__Source document__:
------
In the past decade, membrane-based water filtration systems have become the predominant technology to replace sand-based systems. They cost about the same to install and require a lot less space -- a unit capable of treating water for 5,000 residents is about the size of a large closet. They can also be much cheaper to operate over the long run.

The leading technology in membrane-based systems was developed in Canada by a company called Zenon (which has since been acquired by GE). Dubbed the ZeeWeed®, it is capable of filtering out up to 99.999 per cent of impurities, as opposed to 99.9 per cent for sand filtration systems.

Despite these obvious advantages, membrane-based systems remain out of reach, especially for small municipalities that can’t afford a sand-based system in the first place. Now Bérubé and his team of undergrad and graduate students have developed a microprobe that could make membrane systems cheaper to operate, and in turn make it possible for smaller communities to provide more affordable and cleaner drinking water.

The membrane-based systems consist of thousands of polymer-coated fibres -- hollow tubes 2m in length and about the girth of cooked spaghetti -- vertically submerged in large tanks of water and fixed to the bottom. As source water flows through the tank, suction is applied to the top of the fibres, forcing water to enter through tiny pores on the fibres’ surface, leaving impurities behind.
------
__Work required__:
According to the text on membrane-based water filtration, how long are the hollow tubes that serve as fibres in these systems?
------
Heusler MnPd2In, -1.5% biaxial strain in the (001) plane | WC | net magnetic moment 1.1 μB per atom
VRh2Sn (space group I4/mmm) | LDA | density of states within about 0.4 eV of the Fermi level 0.927 states/eV per atom | spin polarisation near the Fermi level 52.75 % | largest spin moment on one atom 1.158 μB
NaYOsH6 (space group F-43m) | PBEsol (remark: without LO-TO splitting) | highest zone-center phonon frequency 1965 cm⁻¹
RbO4Cl (space group I-42m) | PBEsol (remark: without LO-TO splitting) | highest zone-center phonon frequency 1084 cm⁻¹
ZrSi2C3 (space group Imm2) | HSE06 | lowest optical phonon at the zone centre (negative if imaginary) 176.2 cm⁻¹
WN (space group Pm-3m) | PET-OMAD-S (machine-learned potential) (remark: without LO-TO splitting) | highest zone-center phonon frequency 627 cm⁻¹
NaMgCuF6 (space group P312) | HISS | net magnetic moment 0.2 μB per atom
ZnHfF6 (space group R-3), on the lattice of ZnTiF6 | DD-r2SCANH+SOC | calculated smallest direct gap 12.63 eV
α-Ti (space group P63/mmc), +1% uniaxial strain along [11-20] | r2SCAN+rVV10 | density of states within about 0.2 eV of the Fermi level 0.931 states/eV per atom | mean Fermi velocity 3.127 10⁵ m/s | energy relative to the unstrained cell 0.519 meV/atom | uniaxial stress, positive in tension 1.394 GPa
AuHg2AlS4 (space group I-42m) | PET-OMat-S+D3(BJ) (machine-learned potential) (remark: without LO-TO splitting) | highest zone-center phonon frequency 419 cm⁻¹
TaW2N3 (space group R32) | PBEsol (remark: without LO-TO splitting) | highest zone-center phonon frequency 560 cm⁻¹
Zr2Ir3Cd2 (space group R-3m), +2.4% uniaxial strain along [1-100] | HSEsol | calculated band gap 0.0 eV
GaAl2P2As (space group P3m1) | r2SCAN | volume 21 Å³ per atom
AlPSiS (space group P3m1) | r2SCAN+rVV10 | volume 21 Å³ per atom
ZnS (space group P63mc), +0.5% uniaxial strain along [1-100] | PBEsol | volume 19 Å³ per atom [experiment: unstrained ZnS (16-layer polytype, P63mc): volume = 19.78 Å³/atom (diffraction)]
NaLi2P (space group R3m) | B3PW91 | calculated smallest direct gap 1.651 eV
Rh (space group R-3m) | PET-OMAD-S (machine-learned potential) | volume 13 Å³ per atom [experiment: Rh (Fm-3m): volume = 13.75 Å³/atom (diffraction)]
Mg2AsP7 (space group P1) | PBEsol | bulk modulus 60 GPa
RhAsSe (space group Pmn2_1) | MACE-MPA-0+D3(BJ) (machine-learned potential) | volume 18 Å³ per atom
Rb4AuI2Cl (space group P2/m) | PBEsol (remark: doubtful) | mean electron effective mass 0.74 electron masses
Hf2Zr2CN3 (space group Cmmm) | PBEsol (remark: without LO-TO splitting) | highest zone-center phonon frequency 627 cm⁻¹
HfAuAg2 (space group I4/mmm) | LDA (remark: doubtful: it includes the strain energy of another functional's geometry) | formation energy -0.2 eV per atom
In5GaS8 (space group I-4), +2% uniaxial strain along [110] | r2SCAN | lowest optical phonon at the zone centre (negative if imaginary) 28.62 cm⁻¹
Nb3WB4 (space group Cm) | optB88-vdW | density of states within about 0.2 eV of the Fermi level 0.295 states/eV per atom
CuAl4 (space group R-3m) | HSE06 | density of states within about 0.2 eV of the Fermi level 0.302 states/eV per atom
Ag5Al3 (space group P4/mmm) | HSE06 | density of states within about 0.2 eV of the Fermi level 0.217 states/eV per atom
In4BP3Sb2 (space group Cm) | HSE06 | volume 26 Å³ per atom
TeSbBr (space group P3m1) | RPA@r2SCAN | formation energy -0.4 eV per atom
Sc2In2AlN5 (space group R-3m) | PBEsol | lowest optical phonon at the zone centre (negative if imaginary) 94.43 cm⁻¹ | mean electronic relative permittivity 8.898 | mean lattice thermal conductivity at 300 K 8.179 W/(m K) | lattice thermal conductivity across the c axis at 300 K 9.169 W/(m K) | lattice thermal conductivity along the c axis at 300 K 6.199 W/(m K) | mean lattice thermal conductivity at 300 K with a single isotope of each element 8.185 W/(m K)
VRhSn (space group F-43m) | PET-MAD-S 1.6+D3(BJ) (machine-learned potential) (remark: without LO-TO splitting) | highest zone-center phonon frequency 231 cm⁻¹
Zr2AgCu (space group P4mm) | HSE06 | density of states within about 0.2 eV of the Fermi level 0.476 states/eV per atom | mean Fermi velocity 5.424 10⁵ m/s
Sc2In2YN5 (space group R3m) | r2SCAN | formation energy -1.2 eV per atom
interstitial C at the Σ5(310)[001] STGB in CsCl-type NiAl, areal solute density 1.29 atoms/nm² by r2SCAN + Landauer transport (remark: this method missed its lab check on pure metals' clean boundaries) -> added area-specific resistance vs. the undoped boundary 0.144 fΩ m², specific resistance 0.718 fΩ m², mean electron reflection probability 41.8 %, area-normalized Landauer conductance 0.5823 ×10¹⁵ S/m²
interstitial O at the asymmetric 52.2° grain boundary (3 -4 0)/(2 -11 10) (Σ75) in fcc Cu, site ranked 50 of 96 from the most stable by a learned potential, 1.04 solute atoms per nm² by PBEsol + Landauer transport (remark: the same calculation in r2SCAN missed its lab check on pure metals' clean boundaries) -> added area-specific resistance vs. the undoped boundary 0.12 fΩ m², specific resistance 0.315 fΩ m², mean electron reflection probability 26.9 %, area-normalized Landauer conductance 0.8542 ×10¹⁵ S/m²
O interstitial at the asymmetric 86° (8 -9 1 5)/(4 -3 -1 -15) grain boundary in hcp Ru, site at rank 3 of 143 in descending stability according to a machine-learned interatomic potential, solute atoms per area 0.97 nm⁻² by PBEsol + Landauer transport (remark: the same calculation in r2SCAN missed its lab check on pure metals' clean boundaries) -> added area-specific resistance vs. the undoped boundary 0.017 fΩ m², specific resistance 0.832 fΩ m², mean reflection coefficient for electrons arriving from the (8 -9 1 5) grain 54.7 %, mean reflection coefficient for electrons arriving from the (4 -3 -1 -15) grain 60.5 %, area-normalized Landauer conductance 0.6920 ×10¹⁵ S/m²
interstitial C atom at the asymmetrical (3 -4 0)/(2 -11 10) boundary of a Σ75 (52.2°) bicrystal of CsCl-type RuAl, site at rank 16 of 125 in descending stability according to a machine-learned interatomic potential, solute atoms per area 0.75 nm⁻² by LAK + Landauer transport (remark: the same calculation in r2SCAN missed its lab check on pure metals' clean boundaries) -> added area-specific resistance vs. the undoped boundary 0.186 fΩ m², specific resistance 1.60 fΩ m², mean reflection coefficient for electrons arriving from the (3 -4 0) grain 68.4 %, mean reflection coefficient for electrons arriving from the (2 -11 10) grain 68.5 %, area-normalized Landauer conductance 0.4279 ×10¹⁵ S/m²
Al at the (221)[1-10] Σ9 STGB of fcc Ir, on Ir sites, solute coverage 4.51 atoms/nm² by r2SCAN + Landauer transport (remark: this method missed its lab check on pure metals' clean boundaries; may not be converged) -> added area-specific resistance vs. the undoped boundary 0.338 fΩ m², specific resistance 0.973 fΩ m², mean electron reflection probability 65.5 %, area-normalized Landauer conductance 0.6739 ×10¹⁵ S/m²
N segregated to the Σ17 (530)[001] symmetrical tilt grain boundary in body-centered cubic Mo, interstitial dopant, areal concentration 3.46×10¹⁸ m⁻² by LAK + Landauer transport (remark: the same calculation in r2SCAN missed its lab check on pure metals' clean boundaries; may not be converged) -> added area-specific resistance vs. the undoped boundary 0.101 fΩ m², specific resistance 1.04 fΩ m², mean electron reflection probability 54.5 %, area-normalized Landauer conductance 0.5258 ×10¹⁵ S/m²
interstitial H at the Σ3 (112)[1-10] symmetric tilt grain boundary in L12 Al3Sc, areal solute density 1.22 atoms/nm² by LAK + Landauer transport (remark: the same calculation in r2SCAN missed its lab check on pure metals' clean boundaries; may not be converged) -> added area-specific resistance vs. the undoped boundary 0.020 fΩ m², specific resistance 1.79 fΩ m², mean electron reflection probability 50.2 %, area-normalized Landauer conductance 0.2796 ×10¹⁵ S/m²
S substituting for Ni at the (101) twin boundary in MnP-type NiSi, 0.99 solute atoms per nm² by r2SCAN + Landauer transport (remark: this method missed its lab check on pure metals' clean boundaries; a lower structure may exist; may not be converged) -> added area-specific resistance vs. the undoped boundary -0.090 fΩ m², specific resistance 1.59 fΩ m², mean electron reflection probability 49.7 %, area-normalized Landauer conductance 0.3135 ×10¹⁵ S/m²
Simulation summary

Calculations on WCu (Cmme, no. 67) with LDA yield a mean nearest-neighbour distance of 2.491 Å, an a-axis lattice constant of 3.258 Å, a unit cell dimension b of 4.103 Å, a unit cell dimension c of 7.995 Å and an average distance from the Cu site to its 14 nearest neighbors of 2.722 Å.
Calculations on SrBaTi2O6 (P4/mmm, no. 123) (under biaxial strain of +1% in the (001) plane) with rigid-ion Morse (force field) yield a strain energy per atom of 1.761 meV per atom and a half-trace of the in-plane stress tensor (compression negative) of 2.228 GPa.
With r²SCAN, we obtain for CsTiOSe (Pmm2, no. 25) an electronic density of states near the Fermi level (within about 0.2 eV) of 0.159 states/eV per atom, a mean magnitude of the group velocity on the Fermi surface of 1.583 10⁵ m/s, an electron spin polarization in an energy window around EF of 84.91 % and a highest spin magnetic moment among all atomic sites of 0.837 μ_B.
With PBEsol, we obtain for HgMgSeTe (R3m, no. 160) a calculated density of 5.878 g/cm^3, a mean nearest-neighbour distance of 2.677 Å, an a-axis lattice constant of 4.437 Å, a unit cell dimension c of 21.45 Å and an average distance from the Mg site to its 4 nearest neighbors of 2.676 Å.
With PBE, we obtain for Ta2O5 (tantalum pentoxide) (Cmmm, no. 65) (uniaxially strained by +3% along [001]) a strain energy per atom of 24.51 meV per atom and a uniaxial tensile stress (negative in compression) of 18.28 GPa.
Calculations on HfGeZrTiO8 (I-4) with GLLB-SC yield a calculated Eg of 5.6 eV.
Calculations on alpha-sodium hydroxide with PBE yield a volume per atom of 11 Å^3/atom. When NaOH (P21/m) is measured, the volume is 10.98 Å³/atom (diffraction).
With PBEsol, we obtain for ScInAlN3 (P3m1, no. 156) an incompressibility of 213 GPa.
Calculations on Li4CuCoO4 (P2/m, no. 10) (under biaxial strain of -0.5% in the (001) plane) with RPBE yield a highest spin magnetic moment among all atomic sites of 1.045 μ_B.
Calculations on Sc2BiAlO6 (R3, no. 146) (with the lattice vectors of Sc2InAlO6) with LDA yield a harmonic average of the effective mass of holes over crystal directions of 1.589 m_e.
With MACE-MPA-0 (machine-learned potential), we obtain for cubic germanium monosulfide (Fm-3m, no. 225) (remark: doubtful: it includes the strain energy of another functional's geometry) a ΔHf of -0.2 eV/atom. In experiments on GeS (orthorhombic, Pnma), the formation enthalpy is -69 kJ/mol, or -0.358 eV/atom.
With r²SCAN+D3(BJ), we obtain for Cu2AuIn (F-43m, no. 216) (at a pressure of 4 GPa) an electronic density of states near the Fermi level (within about 0.2 eV) of 0.245 states/eV per atom and a mean magnitude of the group velocity on the Fermi surface of 13.63 10⁵ m/s.
With r²SCAN, we obtain for Ga2AlAs2Sb (P3m1, no. 156) a C33 of 137.2 GPa, a C44 of 36.34 GPa, a Poisson's ratio (Hill) of 0.241, an empirical-model Hv of 6.218 GPa, a longitudinal sound velocity vl (polycrystalline) of 4.971 km s⁻¹ and a transverse wave speed cT in a polycrystalline solid of 2.904 km s⁻¹.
------
__Response area__:
2m